The report projects that total global energy investment will reach US$3.4 trillion in 2026, a slight increase year-on-year. Around US$2.2 trillion is expected to go to grids, storage, low-emissions fuels, nuclear, renewables, efficiency and electrification in 2026, while around US$1.2 trillion is set to be invested in oil, natural gas and coal.
Electricity and diversification drive spending
Electricity and diversification are driving growth in energy spending with countries seeking to respond to the second energy crisis in five years with new routes and domestically available resources. There is a growing focus among fuel-importing countries on domestic energy sources including renewables, nuclear power and, in some cases, coal. Investment in renewable power projects is expected to total around US$665bn in 2026, with US$365bn going toward solar alone. Nuclear investment is continuing its resurgence, exceeding US$80bn annually, with close to 80 gigawatts of new nuclear capacity under construction across 15 countries.
Coal investment, meanwhile, is also set to rise to US$180bn in 2026, the highest level since 2012, with China accounting for almost 70% of global coal supply spending. The report notes that some Asian countries may seek to keep existing coal-fired power plants operating for longer to bolster energy security.
Electricity-related investment remains a dominant theme. Investment in electricity supply and infrastructure is expected to reach nearly US$1.6 trillion in 2026 with spending on electricity grids projected to approach US$550bn, up nearly 20% year-on-year, while battery storage investment is set to exceed US$100bn.

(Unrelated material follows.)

Calculated properties

Within PBE, cubic RuSrO₃ is found to have a volume of 12.6 Å³/atom. In the lab, RuSrO3 (Pnma) shows a volume of 12.08 Å³/atom (diffraction). rhombohedral Al₂PAs [R3m] (under biaxial strain of +1.2% in the (0001) plane) was studied in r2SCAN+D3(BJ), where its theoretical band gap equals 1.79 eV. Within PBE, trigonal ZnCu₂SiO₄ [P3̄m1] is found to have a density of 5.302 g/cm³, a mean distance to the nearest neighbour of 1.874 Å, a lattice constant a of 2.953 Å, a lattice constant c of 11.80 Å and a mean distance from the Si site to its 6 nearest neighbours of 1.923 Å. orthorhombic SnC₂O₆ [C222] (at a pressure of 2.5 GPa) was studied in HSE06@PBE, where its theoretical smallest direct gap equals 3.740 eV. Within MACE-MPA-0 (machine-learned potential), monoclinic Ta₂ScYO₈ [P2] is found to have a bulk modulus of 145 GPa. Within PBEsol, cubic Hg₃P₂ [Pn3̄m] is found to have a formation energy of 0.42 eV/atom. Within PBE, a 2D sheet of Ge₂SSe (remark: without LO-TO splitting) is found to have a highest zone-center phonon of 302 cm-1. Within PBE, PdCo3GeSi3 [R3] (+2% biaxial strain in the (0001) plane) is found to have a density of states within about 0.2 eV of the Fermi level of 0.444 states/eV per atom, an energy relative to the unstrained cell of 8.329 meV/atom and a mean in-plane stress, positive in tension of 5.293 GPa. PtTe2 [P-3m1] was studied in PBE+D3(BJ), where its formation energy equals -0.40 eV/atom. As measured, it has a formation enthalpy of -14 kcal/mol (298 K). BaSrCaMgGe2O8 [P3m1] (on the lattice of BaSrCaMgSi2O8) was studied in PBE, where its theoretical smallest direct gap equals 3.860 eV. Within PBE+D3(BJ), tetragonal WVN₂Se₂ [P4/mmm] (remark: doubtful: the average over energy may be far from the value at the Fermi level itself, and can even change the other way) is found to have a density of states within about 0.2 eV of the Fermi level of 0.636 states/eV per atom and a spin polarisation near the Fermi level of 21.83 %. Within PBE+D3(BJ), orthorhombic Na₂O [Pnma] (+3% axial strain in the [100] direction) is found to have an electron effective mass of 0.29 m_e. Within PET-OMat-S (machine-learned potential), trigonal PdCo [P3m1] (-2.4% axial strain in the [0001] direction) is found to have an energy relative to the unstrained cell of 5.945 meV/atom and a uniaxial stress, positive in tension of -5.958 GPa. tetragonal GeSi₅ [I4̄m2] (at a pressure of 2 GPa) was studied in GW (G0W0@PBE), where its theoretical smallest direct gap equals 1.075 eV. Within PBEsol, monoclinic Ni₄SiGe₃ [Pm] (-1% axial strain in the [010] direction) is found to have a volume of 12.8 Å³/atom. Within r2SCAN, monoclinic Cu₂Ir₂MoW₃ [Pm] (under biaxial strain of +3% in the (010) plane) is found to have a longest distance from Cu to its first shell of neighbours of 2.941 Å and a strain normal to the (010) plane of -2.140 %. tetragonal NbP [I4₁md] (at a pressure of 7.5 GPa) was studied in MACE-MPA-0 (machine-learned potential), where its volume equals 15.1 Å³/atom. orthorhombic Sn₂Cu₂AuPd [Cmcm] was studied in PET-OMAD-S (machine-learned potential), where its shear modulus (Hill average) equals 26.01 GPa, its Young's modulus (Hill average) equals 72.50 GPa, its highest zone-centre vibration of the computed cell equals 215.8 cm⁻¹ and its energy relative to the I4mm order equals 2.509 meV/atom. A 2D sheet of PtVSe₄ was studied in PBEsol, where its magnetic moment equals 0.19 μB/atom. CuS [P63mc] was studied in r2SCAN, where its volume equals 17.2 Å³/atom. Experiment gives CuS (P63/mmc) a volume of 16.82 Å³/atom (55 K, diffraction). Within PBE, orthorhombic WO₃ [Pbca] is found to have a volume of 14.3 Å³/atom. Measurements on WO3 (P21/c) find a volume of 13.22 Å³/atom (diffraction). Within r2SCAN, orthorhombic AlRhAgPt [Pmmm] is found to have a density of 12.09 g/cm³, a mean distance to the nearest neighbour of 2.708 Å and a mean distance from the Rh site to its 12 nearest neighbours of 2.769 Å. rhombohedral HgRh₂Cd₄Si [R3m] was studied in LDA, where its volume equals 18.6 Å³/atom. Within PBEsol, rhombohedral In₂Ni₃PBr [R3m] (under biaxial strain of -2% in the (0001) plane) is found to have a density of states within about 0.2 eV of the Fermi level of 0.467 states/eV per atom, an energy relative to the unstrained cell of 6.857 meV/atom and a mean in-plane stress, positive in tension of -3.339 GPa.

The electricity demands of the rapid expansion of data centres and artificial intelligence are also becoming a major influence on energy investment trends in some markets, particularly in the USA. Orders for new gas-fired power plants reached a 25-year high in 2025, with data centre needs playing a significant role.

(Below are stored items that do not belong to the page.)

Calculated properties

Formula; Symmetry; System; Functional; Remark; Result
ordered Zr₀.₅Ti₀.₅Te₂; P2/m, no. 10; bismuth replacing tellurium (BiTe) (next to 1 Ti and 2 Zr), 1/16 substitution; optB88-vdW; -; density of states within about 0.4 eV of the Fermi energy 0.486 states/eV per atom
Ba₂SrAu; P4/mmm, no. 123; -; AM05; -; density of states within about 0.4 eV of the Fermi energy 1.061 states/eV per atom
cubic perovskite BaMoO3; Pm-3m; Se substituting for Mo, 25% Se; DFT (r2SCAN); doubtful: the average over energy may be far from the value at the Fermi level itself, and can even change the other way; density of states within about 0.4 eV of the Fermi energy 0.338 states/eV per atom
Mg₂InN; R3̄m, no. 166; neutral magnesium-site vacancy (VMg), simulation box of 28 atoms; HISS; doubtful; density of states within about 0.4 eV of the Fermi energy 0.194 states/eV per atom
ThCd₂; P6/mmm, no. 191; indium replacing cadmium (InCd), 16.7% In-doped; r2SCAN+SOC; -; density of states within about 0.4 eV of the Fermi energy 0.743 states/eV per atom
CoPdSi; P4/nmm; Ga substituting for Si, 1 in 8; r2SCAN+rVV10; -; "density of states within about 0.4 eV of the Fermi energy 0.518 states/eV per atom; highest spin moment of any atom 1.368 μ_B"
AuAl; Pnma, no. 62; silver replacing gold (AgAu), 6.25% Ag-doped; hybrid DFT (HSE06); doubtful: the cells may differ in a second way, such as a distortion that only some of them made, so their differences needn't come from the stated change; density of states within about 0.4 eV of the Fermi energy 0.196 states/eV per atom
ordered BaIn₂.₅Ga₁.₅; P4̄m2, no. 115; -; WC; -; density of states within about 0.4 eV of the Fermi energy 0.305 states/eV per atom
Mg2LaNi9; R-3m; -; DFT-LDA; -; "density of states within about 0.4 eV of the Fermi energy 1.150 states/eV per atom; electron spin polarization in an energy window around EF -16.79 %; highest spin moment of any atom 0.185 μ_B"
SrNi₂Mg₃; P6/mmm, no. 191; -; hybrid DFT (HSE06); -; "density of states within about 0.4 eV of the Fermi energy 0.415 states/eV per atom; G_Hill 27.67 GPa; isotropic Young's modulus in the Voigt–Reuss–Hill (VRH) scheme 70.07 GPa; elastic tensor component C11 77.00 GPa; elastic tensor component C12 26.59 GPa; elastic tensor component C13 38.62 GPa"
BaSr₂Ca₃; P4/mmm, no. 123; neutral interstitial nitrogen atom (Nᵢ), simulation box of 24 atoms; HSEsol; -; density of states within about 0.4 eV of the Fermi energy 1.059 states/eV per atom
Mg₆Y₆Rh₂Ag₂ZnAu; P6̄, no. 174; -; TM; -; density of states within about 0.4 eV of the Fermi energy 0.747 states/eV per atom
SrScPt₂In; I4̄m2, no. 119; mercury replacing indium (HgIn), 1/5 substitution; BLYP; -; density of states within about 0.4 eV of the Fermi energy 0.678 states/eV per atom
TaCuGaAl; Pmmm; neutral Ga-on-Cu antisite, 32-atom cell; DFT (r2SCAN); -; density of states within about 0.4 eV of the Fermi energy 0.250 states/eV per atom
ordered YTe₀.₅Se₀.₅; R3m, no. 160; -; DFT-LDA; doubtful; density of states within about 0.4 eV of the Fermi energy 0.359 states/eV per atom
Pd₅Au₂Ag; Pbam, no. 55; -; DFT-LDA; -; density of states within about 0.4 eV of the Fermi energy 1.165 states/eV per atom
Ti₄GeC₂Bi; P6̄m2, no. 187; neutral antisite titanium on the bismuth sublattice (TiBi), simulation box of 32 atoms; HSEsol; -; density of states within about 0.4 eV of the Fermi energy 0.432 states/eV per atom
phi-AgIn2; I4/mcm; Zr substituting for In, 1 in 16; r2SCAN+D3(BJ)-ATM+SOC; -; density of states within about 0.4 eV of the Fermi energy 0.416 states/eV per atom
MoN; P31c, no. 159; zirconium replacing molybdenum (ZrMo) (site 1 of 2), 1/16 substitution; MS0; -; density of states within about 0.4 eV of the Fermi energy 0.423 states/eV per atom
Cu₂GeS₃; Imm2, no. 44; tin replacing germanium (SnGe), 1/5 substitution; hybrid DFT (HSE06); -; density of states within about 0.4 eV of the Fermi energy 0.014 states/eV per atom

The report highlights an increased focus on energy efficiency as a result of the crisis, although there are plenty of gaps that need to be filled.
The report notes that the Middle East conflict is impacting the availability of finance for future energy projects, triggering volatility within financial markets, slowing investment decisions in the short term and pushing up long-term financing costs. This could disproportionately affect capital-intensive energy technologies, the report warns, particularly in emerging and developing economies where financing costs are already significantly higher than in advanced economies.
“We are in the midst of the largest energy security crisis the world has ever faced – and I believe this will reshape investment strategies globally, with parallels to the major changes the energy world witnessed after the oil shocks of the 1970s,” said IEA executive director Fatih Birol. “We are already seeing intensified efforts by both producer and consumer countries to diversify trade routes and energy sources – such as advancing new pipelines and other supply infrastructure, on the one hand, and turning more to domestically available resources, on the other. These range from renewables and nuclear to coal, oil and gas, in some cases – as well as broader measures to strengthen electricity systems, expand electrification and accelerate energy efficiency.”